Required work
According to the text on financial infidelity, what will a spouse with a joint bank account probably need in order to dictate how the money can and can't be spent during the divorce process?

Financial infidelity is a topic that’s been getting more attention.
 
Never heard the term before?
 
It describes the behavior spouses engage in when they hide assets, debts, or spending habits from their partner. Sooner or later these habits create havoc in the household while breaking trust.
 
It’s as difficult to recover from spousal infidelity as it is to recover from adultery. Some people say it’s even worse, as financial infidelity directly impacts your life and your future.
 
If you know your spouse has a history with financial infidelity you need to take some steps to protect yourself during the divorce process.
How you do this will depend on how your finances are already set up.
 
For example, if you already have a joint bank account you can’t just withdraw half and deposit it somewhere else. Instead, you’ll probably need a temporary court order dictating how the money can and can’t be spent during the divorce process.
 
It may be a good idea to set up an individual bank account. You don’t have to keep depositing money into the joint account once the divorce process starts. But keep paying your bills: it’s not time to assume anything is your spouse’s responsibility yet unless you have a court order.
 
How to handle your share of the finances so your spouse doesn’t run out and spend it all needs to be one of your first questions to your lawyer.
 

Become relentlessly organized.

The spouse who lies about money during the marriage will probably lie about money during the divorce, too. If you’re the one serving your spouse with divorce papers make sure you gather up every scrap of financial information you know about and make copies. Do it before you hand over the paperwork.
 
After, the spouse may conspire to keep you from accessing these documents. There are legal ways to make sure you and your divorce legal team get them anyway, but they take more time and money.
 

Be prepared to enter a rigorous discovery process.

There’s a chance you’ll miss something even if you do a pretty good job of getting all the paperwork. You can’t be expected to know every place a spouse may hide finances.

Records shown
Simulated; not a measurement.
{"formula": "TaNb2C2", "space_group": "R-3m", "property": "Bader charges", "method": {"name": "r²SCAN, with Bader's analysis of the density", "program": "our DFT code", "known_error": "In our tests on over 100 crystals, our DFT code's and VASP's mean charges of an element differed by 0.01 e in the median, and by about 0.3 e at most, in perchlorates, where our DFT code's match a calculation with all the electrons."}, "notes": ["A Bader charge is not an oxidation state: in a salt it's usually smaller, and in an alloy it also counts how the atoms share the space.", "Our own script averages the atoms' charges, and gives any maximum of the density on a bond between two like atoms of a non-metal or metalloid to those atoms.", "Electrons between the atoms, as in an electride, count as an atom's unless the density has a maximum there.", "The values leave out spin–orbit coupling."], "values": {"mean_charges_e": {"Ta": 1.92, "Nb": 0.95, "C": -1.91}, "mean_basin_volumes_Å3": {"Ta": 10.9, "Nb": 15.4, "C": 11.3}}, "structure": {"cell": {"a": 3.152, "c": 22.476}, "sites": [["Ta", "3a", 0, 0, 0], ["Nb", "6c", 0, 0, 0.2216], ["C", "6c", 0, 0, 0.3914]], "relaxed_in": "r²SCAN", "starting_structure": "a calculated one from the Alexandria database"}, "ground_state": {"method": "r²SCAN", "program": "our DFT code", "energy_above_hull_meV_per_atom": 30, "magnetic_order": "none"}, "run_times": {"this_property": ["Our DFT code, r²SCAN single point with Bader charges (5 atoms, 1,728 k-points): 13 s on 4 vCPUs (AMD EPYC)."]}}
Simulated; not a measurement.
{"formula": "Zr2NbGa", "space_group": "P4/mmm", "property": "Bader charges", "method": {"name": "r²SCAN, with Bader's analysis of the density", "program": "our DFT code", "known_error": "In our tests on over 100 crystals, our DFT code's and VASP's mean charges of an element differed by 0.01 e in the median, and by about 0.3 e at most, in perchlorates, where our DFT code's match a calculation with all the electrons."}, "notes": ["A Bader charge is not an oxidation state: in a salt it's usually smaller, and in an alloy it also counts how the atoms share the space.", "Our own script averages the atoms' charges, and gives any maximum of the density on a bond between two like atoms of a non-metal or metalloid to those atoms.", "Electrons between the atoms, as in an electride, count as an atom's unless the density has a maximum there."], "caution": "The crystal's structure or ground state is in some doubt; see the notes after the results.", "values": {"mean_charges_e": {"Zr": 0.88, "Nb": -0.44, "Ga": -1.33}, "mean_basin_volumes_Å3": {"Zr": 16.8, "Nb": 21.8, "Ga": 22.4}}, "structure": {"cell": {"a": 4.474, "c": 3.883}, "sites": [["Zr", "2e", 0, 0.5, 0.5], ["Nb", "1a", 0, 0, 0], ["Ga", "1c", 0.5, 0.5, 0]], "relaxed_in": "r²SCAN", "starting_structure": "a calculated one from the Alexandria database"}, "ground_state": {"method": "r²SCAN", "program": "our DFT code", "energy_above_hull_meV_per_atom": 111, "magnetic_order": "antiferromagnetic"}, "notes_on_the_results": {"notes": ["The remaining notes are on the crystal's structure and ground state.", "DFT often gives a metal weak moments that the real one lacks, so this one's may not be real."]}, "run_times": {"this_property": ["Our DFT code, r²SCAN single point with Bader charges (8 atoms, 1,458 k-points, spin-polarised): 78 s on 16 vCPUs (Intel Xeon)."]}}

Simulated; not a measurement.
{"material": "amorphous Hf₆₁Al₂₃Ti₁₆ oxide", "family": "amorphous high-κ oxides", "design": {"base": "Hf", "second": "Ti", "second_percent": 16, "third": "Al", "third_percent": 23, "fourth": null, "fourth_percent": 0, "nitrogen": 0}, "nominal_atomic_percent": {"Al": 7.97, "Hf": 21.14, "O": 65.34, "Ti": 5.55}, "method": "One cell of this glass, which learned potentials quenched from the melt and DFT then relaxed. One cell's values scatter about the glass's. Springs kept the hot anions from pairing. So fast a quench leaves more disorder than a real glass has, and the composition may really crystallise or unmix. VASP then calculated the cells in r²SCAN+rVV10 at one k-point, without spin. A cell counts as relaxed if no force is over 0.15 eV/Å. A learned potential proposes how the ions follow a strain or a field, and directions in which it slides are pinned. That can leave one cell's modulus a fifth too high. The moduli are Voigt's averages, an upper bound. Neighbours are counted within 1.32 times the cation's usual distance to its three nearest anions, and their means are over the cations. The mean bond length averages each kind of bond's median. The formation energy is from the elements' crystals and molecules, whose runs had their own cutoff and k-meshes, with no correction. The electrons' responses are plain r²SCAN's. The spectrum is of independent electrons on a finer mesh, with the empty bands raised by HSE06's shift. Tauc's line is fitted where α is 30,000 to 200,000 per cm, and no gap is given where it ends well below the cells' lowest transitions. The index is at 633 nm, from ε∞ in a finite field, with that spectrum's dispersion.", "check_against_measurements": {"summary": "Against measurements on dense films and bulk glasses of oxides and oxynitrides, this method's mean error, and its root-mean-square error in a change, were: density 1% low and 5% (45 cases); Young's modulus 18% low and 21% (29 cases); index 1% high and 3% (34 cases); dielectric constant κ 3% low and 37% (76 cases); Tauc gap 13% low and 23% (31 cases, and 1 with no value). Over amorphous materials of all sorts, they were 1% high and 2% for 50 bond lengths, and 1% high and 13% for 53 coordination numbers. No formation energy or thermal conductivity was compared.", "properties": {"density": {"bar": "met", "least_change_taken_as_resolved": "12%"}, "Young's modulus": {"bar": "missed, with an error in a change of 21% (23% among films), against a bar of 11% and 64% for predicting no change", "least_change_taken_as_resolved": "26%"}, "refractive index": {"bar": "missed, with an error in a change of 4.1% among films, against a bar of 3.5% and 19% for predicting no change", "least_change_taken_as_resolved": "7%"}, "dielectric constant κ": {"bar": "missed, with an error in a change of 37% (45% among films), against a bar of 15% and 90% for predicting no change", "least_change_taken_as_resolved": "57%"}, "Tauc gap": {"bar": "missed, with an error in a change of 23%, against a bar of 9% and 39% for predicting no change", "least_change_taken_as_resolved": "26%"}, "mean bond length": {"bar": "missed, with an error in a change of 2.7% among films, against a bar of 2% and 22% for predicting no change", "least_change_taken_as_resolved": "4%"}, "mean coordination number": {"bar": "missed, with an error in a change of 13% (15% among films), against a bar of 10% and 69% for predicting no change", "least_change_taken_as_resolved": "17%"}}}, "atoms_in_the_cell": {"Al": 8, "Hf": 22, "O": 66, "Ti": 5}, "density_g_per_cm3": 7.492, "youngs_modulus_gpa": 144.897, "mean_coordination": 5.771, "mean_bond_length_angstrom": 2.028, "formation_energy_ev_per_atom": -3.561, "bulk_modulus_gpa": 136.97, "shear_modulus_gpa": 54.732, "failures": [], "structure_from_the_learned_potential": {"cubic_cell_side_angstrom": 10.642, "positions_angstrom": {"Al": [[8.013, 5.411, 3.153], [2.516, 1.665, 1.977], [8.728, 4.167, 5.931], [10.608, 8.625, 8.772], [6.118, 8.705, 1.485], [0.201, 6.627, 6.377], [6.823, 2.043, 6.604], [3.181, 6.91, 1.502]], "Hf": [[7.474, 9.727, 8.175], [4.915, 10.489, 6.314], [4.456, 2.576, 4.507], [5.046, 6.313, 3.918], [10.625, 2.192, 0.077], [6.301, 6.199, 7.443], [2.268, 1.059, 8.908], [3.582, 9.466, 3.541], [10.357, 10.448, 3.636], [5.381, 0.729, 0.697], [3.109, 5.628, 9.471], [8.069, 6.207, 0.351], [1.787, 10.056, 6.146], [10.464, 3.084, 3.566], [3.912, 8.842, 9.252], [7.106, 0.655, 3.652], [7.822, 2.181, 9.625], [8.782, 10.03, 0.514], [4.842, 3.07, 8.914], [1.784, 3.658, 6.737], [5.17, 3.899, 1.709], [10.195, 1.357, 7.04]], "O": [[6.968, 0.182, 9.919], [1.284, 4.904, 8.792], [2.433, 8.472, 1.925], [9.964, 5.949, 10.48], [8.774, 1.454, 0.667], [5.479, 4.343, 3.791], [8.433, 9.564, 4.147], [10.314, 7.06, 8.027], [8.572, 2.492, 6.422], [3.154, 7.061, 4.144], [1.748, 5.679, 6.234], [8.963, 8.988, 9.387], [9.661, 7.108, 5.139], [7.263, 5.014, 6.343], [8.776, 4.204, 4.151], [3.882, 7.17, 10.512], [4.766, 5.089, 8.279], [9.283, 6.186, 2.207], [10.002, 4.916, 6.894], [4.891, 6.608, 5.96], [7.129, 6.746, 3.972], [3.563, 0.718, 4.839], [1.306, 8.081, 6.23], [1.602, 9.796, 4.052], [7.046, 4.99, 1.66], [7.583, 8.048, 0.835], [2.924, 3.032, 8.335], [4.306, 5.709, 2.098], [0.463, 2.158, 8.759], [0.077, 0.11, 0.002], [6.729, 2.956, 8.15], [0.274, 2.902, 5.508], [10.392, 10.567, 5.665], [10.371, 3.643, 1.476], [4.258, 1.245, 9.711], [5.095, 9.375, 0.239], [1.967, 1.983, 0.321], [5.651, 10.055, 4.376], [3.597, 8.996, 5.634], [6.459, 2.138, 4.869], [0.639, 10.074, 8.004], [6.966, 10.266, 1.828], [3.511, 2.941, 2.651], [6.977, 0.217, 6.602], [3.277, 3.683, 5.547], [0.799, 8.101, 10.239], [1.896, 5.842, 0.839], [4.97, 1.83, 6.861], [9.071, 1.416, 3.532], [5.539, 9.142, 8.054], [4.114, 4.196, 10.571], [7.354, 6.107, 9.172], [8.756, 0.807, 8.379], [3.674, 0.297, 2.013], [0.793, 4.858, 3.344], [2.525, 10.006, 10.17], [7.532, 8.032, 6.781], [9.247, 3.603, 9.589], [3.206, 7.275, 8.096], [0.924, 1.46, 2.793], [6.127, 2.691, 0.048], [1.689, 1.415, 6.827], [10.142, 9.366, 1.925], [5.863, 1.867, 2.428], [5.036, 8.098, 2.69], [3.28, 10.277, 7.715]], "Ti": [[1.233, 9.325, 0.72], [10.177, 5.23, 8.804], [2.979, 7.118, 6.017], [0.308, 5.396, 1.713], [8.156, 7.968, 5.025]]}}, "structure_relaxed_by_dft": {"cubic_cell_side_angstrom": 10.642, "positions_angstrom": {"Al": [[8.009, 5.405, 3.146], [2.507, 1.665, 1.968], [8.725, 4.176, 5.934], [10.611, 8.616, 8.782], [6.136, 8.712, 1.501], [0.206, 6.615, 6.373], [6.825, 2.036, 6.617], [3.17, 6.905, 1.502]], "Hf": [[7.477, 9.724, 8.174], [4.912, 10.499, 6.32], [4.458, 2.588, 4.46], [5.052, 6.311, 3.908], [10.621, 2.2, 0.072], [6.273, 6.229, 7.44], [2.265, 1.051, 8.914], [3.589, 9.469, 3.548], [10.358, 10.434, 3.649], [5.372, 0.726, 0.698], [3.129, 5.638, 9.454], [8.073, 6.232, 0.347], [1.784, 10.054, 6.157], [10.449, 3.071, 3.564], [3.924, 8.85, 9.258], [7.106, 0.655, 3.665], [7.819, 2.175, 9.626], [8.778, 10.039, 0.515], [4.843, 3.052, 8.89], [1.787, 3.639, 6.74], [5.179, 3.907, 1.675], [10.188, 1.361, 7.032]], "O": [[6.976, 0.178, 9.924], [1.309, 4.889, 8.786], [2.439, 8.468, 1.931], [9.954, 5.958, 10.451], [8.778, 1.462, 0.67], [5.491, 4.344, 3.775], [8.434, 9.556, 4.141], [10.327, 7.052, 8.025], [8.565, 2.497, 6.414], [3.148, 7.062, 4.131], [1.76, 5.675, 6.231], [8.968, 8.988, 9.385], [9.658, 7.102, 5.139], [7.284, 5.046, 6.376], [8.771, 4.204, 4.152], [3.865, 7.177, 10.515], [4.753, 5.069, 8.243], [9.283, 6.178, 2.202], [10.023, 4.909, 6.886], [4.885, 6.618, 5.943], [7.13, 6.735, 3.962], [3.588, 0.73, 4.842], [1.305, 8.072, 6.22], [1.609, 9.816, 4.055], [7.051, 4.995, 1.645], [7.617, 8.077, 0.863], [2.918, 3.002, 8.333], [4.31, 5.714, 2.088], [0.45, 2.15, 8.748], [0.081, 0.112, 0.001], [6.744, 2.971, 8.15], [0.269, 2.897, 5.51], [10.381, 10.553, 5.676], [10.365, 3.643, 1.491], [4.256, 1.23, 9.719], [5.113, 9.365, 0.242], [1.96, 1.98, 0.316], [5.651, 10.043, 4.383], [3.59, 9.002, 5.634], [6.432, 2.123, 4.887], [0.645, 10.062, 8.012], [6.964, 10.285, 1.838], [3.51, 2.947, 2.618], [6.984, 0.214, 6.599], [3.278, 3.659, 5.543], [0.792, 8.099, 10.26], [1.889, 5.833, 0.844], [4.983, 1.815, 6.927], [9.069, 1.41, 3.542], [5.544, 9.136, 8.051], [4.132, 4.207, 10.551], [7.239, 6.204, 9.215], [8.749, 0.811, 8.376], [3.662, 0.298, 2.013], [0.796, 4.849, 3.362], [2.526, 9.999, 10.176], [7.528, 8.038, 6.773], [9.246, 3.61, 9.593], [3.225, 7.282, 8.093], [0.923, 1.456, 2.8], [6.121, 2.676, 0.043], [1.681, 1.407, 6.821], [10.147, 9.382, 1.927], [5.852, 1.877, 2.437], [5.048, 8.104, 2.699], [3.281, 10.277, 7.718]], "Ti": [[1.238, 9.331, 0.73], [10.202, 5.216, 8.804], [2.975, 7.116, 5.997], [0.315, 5.397, 1.741], [8.148, 7.961, 5.02]]}}, "run_times": ["melt and quench on the learned potential PET-MAD-S 1.6 (with VASP's single points, to correct its pressure), 6 runs (98 to 101 atoms): 9,953 to 17,351 s each on 4 vCPUs (AMD EPYC).", "r²SCAN+rVV10 relaxation in VASP, 6 runs (98 to 101 atoms): 328 to 1,413 s each on 16 vCPUs (AMD EPYC, Intel Xeon).", "r²SCAN response to a field in VASP, 4 runs (98 to 101 atoms): 847 to 1,923 s each on 16 vCPUs (AMD EPYC, Intel Xeon).", "r²SCAN+rVV10 force constants in VASP, 4 runs (98 to 101 atoms): 601 to 1,578 s each on 16 vCPUs (AMD EPYC).", "r²SCAN+rVV10 elastic constants in VASP, 6 runs (98 to 101 atoms): 719 to 2,538 s each on 16 vCPUs (AMD EPYC, Intel Xeon).", "HSE06 levels in VASP, 4 runs (98 to 101 atoms): 141 to 320 s each on 16 vCPUs (AMD EPYC, Intel Xeon).", "r²SCAN optical spectrum in VASP, 4 runs (98 to 101 atoms): 606 to 1,064 s each on 16 vCPUs (AMD EPYC, Intel Xeon)."]}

Task result
A temporary court order.